A CSS selector answers "where is this element in the document?" A semantic selector answers "what is this element?" For browser agents, that difference is the difference between a workflow that survives a redesign and one that clicks the wrong button.
Take this button:
<button class="btn-primary mt-4">Submit Order</button> The DOM carries class names, wrapper nodes, and layout detail. The accessibility tree keeps the part the agent needs:
{ "role": "button", "name": "Submit Order" } That is why Playwright recommends role and label locators before CSS selectors. It is also why I built BAP around the same hierarchy. If the class changes from btn-primary to btn-action, the role and name stay the same.

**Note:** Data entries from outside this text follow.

First-principles data

HSE06 hybrid DFT run on monoclinic Ba2CN2Br2 (C2/m), (010) face, t_film = 9.2 Å finished: ionization energy = 5.40 eV
r2SCAN meta-GGA run on orthorhombic Zn3AgBa2Sb4 (C222), germanium atom occupying an antimony lattice site (site 1 of 3), substituted fraction x = 1/12 finished: substitutional energy = 0.24 eV
r2SCAN+rVV10 run on monoclinic Al4ZnGeN6 (Cm), neutral nitrogen vacancy (site 3 of 4), 36 atoms per supercell finished: net μ_spin per cell = 1 μ_B, highest spin moment of any atom = 0.099 μ_B
r2SCAN meta-GGA run on rhombohedral IGZO (R3m), cadmium atom occupying an indium lattice site, substituted fraction x = 1/4 finished: net μ_spin per cell = 1 μ_B, highest spin moment of any atom = 0.152 μ_B
HSE06 hybrid DFT run on FrRhF6 (R-3), (11-20) surface, 4.0 Å film finished: surface energy σ = 0.07 J/m^2
r2SCAN meta-GGA run on orthorhombic Pb2SSe (Pmmm) finished: lattice constant a = 4.294 Å, unit-cell edge length b = 6.084 Å, cell parameter along the c axis = 12.89 Å
DFT (PBEsol) run on tetragonal ZnPd6Si (I4/mmm), (100) face, t_film = 10.1 Å finished: work function φ = 4.99 eV
r2SCAN meta-GGA run on orthorhombic InAu14Pd (Amm2), neutral interstitial hydrogen, 32-atom host supercell, chemical potentials taken from the elemental phases finished: defect formation energy = 0.65 eV
DFT-LDA run on rhombohedral SnGe7 (R3), neutral germanium vacancy (site 2 of 3), 32 atoms per supercell finished: density of electronic states g(E) within roughly 0.4 eV on either side of the Fermi level = 0.283 states/eV per atom
HISS run on Ba2IrNiZn6 (R-3m) finished: density of electronic states g(E) within roughly 0.2 eV on either side of the Fermi level = 0.197 states/eV per atom
HSE06 hybrid DFT run on tetragonal Ge2C (I4_1/amd), (110) face, t_film = 14.7 Å finished: work function φ = 5.08 eV
DFT (PBEsol) run on cubic strontium titanate, gold atom occupying a titanium lattice site, 12.5% Au substitution (remark: doubtful: the cell's symmetry or starting geometry may have kept it from a lower structure) finished: theoretical largest energy gap near the Fermi level = 0.606 eV, theoretical gap between the highest occupied and lowest unoccupied levels = 0.000 eV [experiment: undoped SrTiO3 (Pm-3m): band gap 3.2 eV (bulk)]
r2SCAN meta-GGA run on SnPtSe, (100) film, t ≈ 9 Å, outermost Sn atoms replaced with Ge finished: ionization energy = 4.97 eV
HSE06 hybrid DFT run on monoclinic Al2InNAs2 (Cm), (010) face, t_film = 3.7 Å (remark: doubtful: it includes the strain energy of another functional's geometry) finished: surface energy σ = 0.46 J/m^2
MACE-MPA-0+D3(BJ) (machine-learned potential) run on monoclinic Ga2Rb2As2O (C2/m) finished: average volume per atom = 23.8 Å3/atom
r2SCAN+D3(BJ)-ATM run on tetragonal PdLaGe2Si (I4mm), (100) face, t_film = 8.9 Å finished: surface energy σ = 1.06 J/m^2
PET-OMat-S (machine-learned potential) run on trigonal Cu4NaSe3S (P3m1) finished: heat of formation = -0.29 eV atom⁻¹
rMS-RPBEl run on La4SbTe7 (P-4m2), neutral Te vacancy (site 3 of 5), 24-atom cell finished: density of electronic states g(E) within roughly 0.4 eV on either side of the Fermi level = 0.166 states/eV per atom
r2SCAN meta-GGA run on tetragonal Ge2Si (I4_1/amd), neutral germanium vacancy, 30 atoms per supercell finished: average outward relaxation of the first-neighbor shell around the defect = -0.267 Å, maximum host-atom displacement = 0.364 Å
MS-PBEl run on MnFeAs (F-43m), (110) surface, 7.7 Å film (remark: doubtful) finished: density of electronic states g(E) within roughly 0.2 eV on either side of the Fermi level = 0.513 states/eV per atom, spin polarization near the Fermi level = 77.65 %, highest spin moment of any atom = 3.445 μ_B
r2SCAN meta-GGA run on perovskite NbCaO3, (100) face, t_film = 11.3 Å finished: work function φ = 2.91 eV
DFT-LDA run on cubic copper germanide (Pm-3m), (111) face, t_film = 14.8 Å (remark: doubtful: it includes the strain energy of another functional's geometry) finished: surface energy σ = 1.42 J/m^2
r2SCAN meta-GGA run on rhombohedral Sc2SiS (R-3m), (11-20) face, t_film = 3.7 Å finished: surface energy σ = 1.21 J/m^2
r2SCAN+D3(BJ) run on cubic perovskite cesium strontium fluoride, potassium atom occupying a strontium lattice site, substituted fraction x = 1/8 finished: substitutional energy = 7.37 eV
DFT-LDA run on Be4FeSi (F-43m), Ru substituting for Fe, 1 in 8 finished: substitutional energy = -0.26 eV
r2SCAN meta-GGA run on rhombohedral Al2Ga3P2Sb3 (R3m) finished: density of electronic states g(E) within roughly 0.2 eV on either side of the Fermi level = 0.024 states/eV per atom
DFT-LDA run on monoclinic Sn2TaZrS8 (P2/m) finished: density of electronic states g(E) within roughly 0.4 eV on either side of the Fermi level = 0.255 states/eV per atom
HISS+SOC run on trigonal strontium phosphide (P-3m1), (10-10) face, t_film = 8.8 Å finished: ionization energy = 3.79 eV
HSE06 hybrid DFT run on Hf5Fe4Cu (P4/mmm), (110) surface, 8.7 Å film (remark: doubtful: it includes the strain energy of another functional's geometry) finished: surface energy σ = 1.60 J/m^2
HSE06 hybrid DFT run on rhombohedral Hg4CdSe2Te3 (R3m), (11-20) face, t_film = 9.0 Å (remark: doubtful: the cells may differ in a second way, such as a distortion that only some of them made, so their differences needn't come from the stated change) finished: theoretical band gap = 1.42 eV
HSE06 hybrid DFT run on monoclinic Mo3W4Ta4 (C2/m) (remark: doubtful: it includes the strain energy of another functional's geometry) finished: heat of formation = -0.09 eV atom⁻¹
r2SCAN meta-GGA run on tetragonal PdLaGeP (P4/nmm), (100) face, t_film = 12.5 Å finished: average nearest-neighbour interatomic distance = 2.504 Å, distance between the top and bottom atomic planes of the slab = 10.99 Å, separation of the closest pair of atoms = 2.296 Å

If the button moves from the left column to the right column, the role and name stay the same.
The hierarchy I use is straightforward:
- Role plus accessible name, like button "Submit Order".

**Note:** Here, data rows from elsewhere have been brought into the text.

Simulation summary

gamma-CuBr [F-43m], (110) surface, 15.8 Å film
functional: PW91
remark: doubtful: the cells may differ in a second way, such as a distortion that only some of them made, so their differences needn't come from the stated change
surface energy per unit area: 0.02 J/m^2

hexagonal La2Be3As4 [P-6m2]
functional: DFT-PBEsol
mean atomic volume: 23.6 A^3/atom

hexagonal SnSSe [P63mc], isolated sheet, number of layers: 4
functional: DFT (LDA)
remark: doubtful
ionization energy: 6.50 eV

Sn3PbS2Se2, sheet
functional: DFT-HSE06
remark: doubtful
E_vac − E_CBM: 2.74 eV

MnP [Pnma], (001) surface, 11.6 Å film
functional: DFT-r2SCAN
DOS near EF (about ±0.2 eV): 0.589 states/eV per atom
spin polarisation in the vicinity of the Fermi level: -16.74 %
maximum site-projected spin moment: 2.510 μ_B

Bi4Te3 [C2/m]
functional: PBE+D3(BJ)
cell parameter a: 7.702 angstrom
lattice parameter b: 4.442 angstrom
c lattice constant: 14.11 angstrom
D_calc: 8.531 g/cc
mean NN distance: 3.100 angstrom
average distance from Te to its 3 nearest neighbors: 3.136 angstrom
experimental value: Bi4Te3 (pilsenite, R-3m): density = 8.45 g/cm³

trigonal AlB2P2As [P3m1]
functional: PBE+D3(BJ)
calculated band gap: 0.47 eV

orthorhombic TaTiSi4 (110) [F222], slab thickness = 4.2 Å
functional: DFT-PBEsol
remark: doubtful: it includes the strain energy of another functional's geometry
surface energy per unit area: 2.28 J/m^2

cubic zirconium oxysulfide (001), slab thickness = 11.3 Å
functional: DFT (LDA)
calculated band gap: 1.83 eV

wolframite-type indium tantalate
functional: DFT-PBE
calculated widest DOS gap near the Fermi level EF: 3.510 eV
calculated E_gap (HOMO-LUMO): 3.510 eV

CsCl-type SiCo [Pm-3m], (110) surface, 9.8 Å film
functional: DFT-r2SCAN
total magnetic moment per atom: 0.37 μB per atom

orthorhombic LaSb2As3 [Amm2], (10-10) biaxial strain ε∥ = +1.5%, ordered-cell indexing
functional: DFT (LDA)
DOS near EF (about ±0.4 eV): 0.430 states/eV per atom

tetragonal ordered Mg0.5Zn0.5O [P4/mmm], antimony at the magnesium position (Sb_Mg), sublattice concentration 1/8
functional: PET-OMat-S (machine-learned potential)
substitution energy: 6.45 eV

ZrC [R3m], neutral Zr interstitial, 28-atom cell, C-rich
functional: rev-vdW-DF2
defect formation enthalpy ΔHf: 3.83 eV

SnSi3O8 [Cmmm], N substituting for O (next to 2 Si and 1 Sn), 3.12% N
functional: DFT (LDA)
net magnetic moment of the simulation cell (spin only): 1 μ_B

monoclinic InScSi2O7 [C2], nitrogen at the oxygen position (N_O) (site 3 of 4), sublattice concentration 1/21
functional: DFT-PBE
net magnetic moment of the simulation cell (spin only): 1 μ_B
maximum site-projected spin moment: 0.768 μ_B

trigonal Zn3CdMg2S6 [P3m1], neutral vacancy on the sulfur sublattice (V_S) (site 6 of 6), 36 atoms per supercell
functional: PBE0@PBE
calculated widest DOS gap near the Fermi level EF: 3.093 eV
calculated E_gap (HOMO-LUMO): 3.093 eV

α-NaFeO2-type potassium bismuth sulfide (11-20), slab thickness = 8.2 Å
functional: PBE0@PBE
calculated band gap: 3.42 eV
experimental value: bulk KBiS2 (R-3m): band gap = 1.55 eV (powder, diffuse reflectance)

monoclinic ordered CaAs2.5P0.5 [Cm]
functional: TPSS
remark: doubtful: it includes the strain energy of another functional's geometry
mixing energy relative to CaAs3 and CaP3 in the C2/m structure: 11.00 meV/atom

zincblende indium(III) antimonide (110), slab thickness = 14.1 Å
functional: HSEsol
ionization energy: 4.97 eV
experimental value: ionisation energy = 4.77 eV (single crystal, (110) face, 300 K, p-type, 5e14 cm-3, photoelectric emission)

hexagonal Ag2ScNaAs2 [P-62m]
functional: PET-MAD-S 1.6 (machine-learned potential)
E_f: -0.63 eV atom⁻¹

AlIn2Ga3Sb6 [P31m]
functional: PET-OMAD-S (machine-learned potential)
longitudinal sound velocity vl (polycrystalline): 3.723 km/s
transverse sound velocity vt of the polycrystalline aggregate: 2.042 km/s
Debye temperature derived from elastic moduli: 216.7 K

tetragonal ordered Sn0.75Si0.25 [P-4m2]
functional: DFT-PBE
DOS near EF (about ±0.4 eV): 0.073 states/eV per atom

trigonal TiZrHfN3 (11-20) [P3m1], slab thickness = 4.7 Å
functional: optB88-vdW
remark: doubtful: it includes the strain energy of another functional's geometry
surface energy per unit area: 3.04 J/m^2

TiTaC2 [P2/m]
functional: DFT-r2SCAN
calculated band gap: 0.00 eV

rutile titania (100) [P42/mnm], slab thickness = 4.6 Å
functional: rSCAN
ionization energy: 8.46 eV
experimental value: TiO2 (P42/mnm): ionisation energy = 8 eV ((110) face)

orthorhombic TiGeSi (110) [F222], slab thickness = 4.2 Å
functional: DFT (LDA)
remark: doubtful: it includes the strain energy of another functional's geometry
surface energy per unit area: 2.03 J/m^2

monoclinic ordered Ge0.5Si2.5N4 [Pm], sulfur at the nitrogen position (S_N) (site 6 of 8), sublattice concentration 1/24
functional: PBE+D3(BJ)
remark: doubtful: it includes the strain energy of another functional's geometry
substitution energy: 4.75 eV

Mo2S3Se [P3m1], neutral Mo vacancy (next to 6 S), 24-atom cell, from the pure elements
functional: DFT-PBE
remark: doubtful: it includes the strain energy of another functional's geometry
defect formation enthalpy ΔHf: 6.57 eV

romarchite (stannous oxide), isolated sheet, number of layers: 2
functional: DFT (LDA)
cleavage energy Ecl: 0.60 J/m^2

trigonal Al5InN6 [P3m1], germanium at the aluminum position (Ge_Al) (site 1 of 5), sublattice concentration 1/20
functional: DFT-PBEsol
cell parameter a: 3.172 angstrom
c lattice constant: 15.55 angstrom
avg. dopant–NN distance (4 neighbors): 1.898 angstrom
volume change per atom: 0.390 %

monoclinic HfO2 [P21/c], (010) surface, 10.4 Å film
functional: DFT-PBEsol
remark: doubtful: it includes the strain energy of another functional's geometry
surface energy per unit area: 2.93 J/m^2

- Form label, like textbox labeled "Email".
- Visible text when role and label are not enough.
data-testidwhen the app provides one.- CSS only as the last resort.

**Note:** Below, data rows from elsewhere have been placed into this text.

Crystal, Symmetry, System, Method, Remark, Result
gaseous WO(OMe), -, name: methoxooxotungsten, ωB97M-V//ωB97X-D3(BJ), not checked against measurements, vertical ionization energy 8.52 eV; vertical electron affinity 1.44 eV
otherwise H-passivated Si(110) surface, -, "reaction CH3* + H* → CH4(g) (recombinative desorption) at two bonded surface atoms (Si-CH3 and Si-H), 1.25 nm² slab cell", transition-state theory on HSE06-D3(BJ)//r²SCAN+rVV10 with a ωB97M-V cluster correction, r2SCAN+rVV10 missed its lab check on barriers, "log10 of the rate constant of crossing the barrier in s⁻¹ (from the start of the path, 400 °C) -10.6; log10 of the rate constant of crossing the barrier in s⁻¹ (from the start of the path, 600 °C) -5.1; log10 of the rate constant of crossing the barrier in s⁻¹ (from the start of the path, 800 °C) -1.6; log10 of the rate constant of crossing the barrier in s⁻¹ (from the start of the path, 1000 °C) 0.8"
gas-phase ion-pair formation e⁻ + SiMe2(OEt)2 → SiMe2(OEt)⁺ + OEt⁻ + e⁻, -, -, ωB97M-V//ωB97X-D3(BJ), not checked against measurements, thermochemical threshold energy at 0 K 9.40 eV
isolated neutral Si–Se diatomic system, -, "lowest-lying state found, rV(r)/(Z_1Z_2) in atomic units", scalar-relativistic r²SCAN, not checked against measurements, screening function (0.5 Å apart) 0.0706; screening function (0.6 Å apart) 0.0482; screening function (0.7 Å apart) 0.0324; screening function (0.8 Å apart) 0.0225; screening function (0.9 Å apart) 0.0162; screening function (1 Å apart) 0.0119
the aqueous oxidation of the Ge-H bond of Ge(GeH3)3-H (a cluster model of germanium) by H2O2, -, "3 further explicit waters, etchant at 1 mol/L, one-step oxidation", B3LYP-D4/C-PCM, "this method missed its lab check; B3LYP-D4 and ωB97M-V disagree, so the saddle may be misplaced; ωB97M-V's barriers for Ge and SiGe are far above those from measured etch rates", Gibbs energy rise at 25 °C (between the two points that set ωB97M-V's barrier) 108.8 kJ/mol
isolated neutral N–Ga diatomic system, -, "unrestricted formalism, lowest electronic state obtained", scalar-relativistic r²SCAN, -, net number of unpaired spins (1.5 Å apart) 2; net number of unpaired spins (1.6 Å apart) 2
tantalum mononitride, P6̄m2, "V_Ta–H complex, H coordinated by 2 Ta and 4 N, vacancy formation energy included, H referenced to H₂ gas and removed Ta to elemental Ta", RPBE on rescaled r²SCAN geometries, not checked against measurements, solution energy (without zero-point energy) 2.87 eV; solution energy (with zero-point energy from r2SCAN) 3.01 eV
Si–Ge bond oxidation by peracetic acid in water (Si(OH)₃–GeH₃ cluster model of SiGe), -, "3 more waters included explicitly, 1 mol dm⁻³ etchant, oxidation proceeds stepwise", PBE0-D3(BJ)/SMD//B3LYP-D4, this method missed its lab check, "Gibbs energy of the reactant complex relative to the separated reactants (25 °C) 17.6 kJ/mol; Gibbs energy of the first transition state relative to the separated reactants (Si-O forms and H transfer, 25 °C) 82.2 kJ/mol; Gibbs energy of the first intermediate relative to the separated reactants (adduct, 25 °C) 60.6 kJ/mol; Gibbs energy of the second intermediate relative to the separated reactants (adduct, 25 °C) 45.4 kJ/mol; Gibbs energy of the third transition state relative to the separated reactants (Ge-O forms, Si-Ge breaks, O-O breaks and H transfer, 25 °C) 60.4 kJ/mol; Gibbs energy of the product complex relative to the separated reactants (25 °C) -448.9 kJ/mol"
"hydroxylated β-Ga2O3(010), with 5.8 terminal OH and 5.8 bridging OH per nm²", -, "etch step *Ga + *OH + HF(g) → *Ga-F + H2O(g) (HF turning OH into H2O), periodic slab with a lateral area of 1.37 nm²", rev-vdW-DF2//r²SCAN+rVV10, not checked against measurements; a better way to the gas may need less, "overall barrier (largest rise from any state to a later one, desorption included) 1.01 eV"
bare MgO(100), -, "C atom (in C2H6N; bonded to 3 H and N; one of 2 alike) of the adsorbed product of the step SiMe3(NMe2) → SiMe3* + NMe2*, coverage 0.71 per nm²", HSE06 ΔSCF on r²SCAN+rVV10 geometries, "its lab check passed, but had no case like this; the product may have lower forms", "core-level C 1s binding energy (from the vacuum level of the adsorbate-free surface, calibrated to one measured line) 288.90 eV"
first intermediate in the aqueous cleavage of the Si-Si bond of SiH(OH)2-SiH3 (a cluster model of silicon) by OH⁻, -, "3 further explicit waters, etchant at 1 mol/L, associative path; at this point: adduct", B3LYP-D4/C-PCM, -, Si-Si distance (bond to the leaving group) 2.368 Å
NO adsorbate on the Al/Co-terminated CoAl(110) facet, -, -, detailed balance with unit sticking on RPBE//rev-vdW-DF2, the same calculation in rev-vdW-DF2 missed its lab check on binding energies, log10 of the desorption rate constant in s⁻¹ (200 °C) -4.8; log10 of the desorption rate constant in s⁻¹ (300 °C) -1.1; log10 of the desorption rate constant in s⁻¹ (400 °C) 1.4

This also makes websites better for people. Good labels, native controls, keyboard focus, and landmark roles help screen readers and agents for the same reason: both consume the page through structure, not vibes.
I do not think semantic selectors solve every browser automation problem. Bad markup still hurts. Duplicate labels still require disambiguation. But starting from meaning gives the agent a much better default than starting from pixels or class names.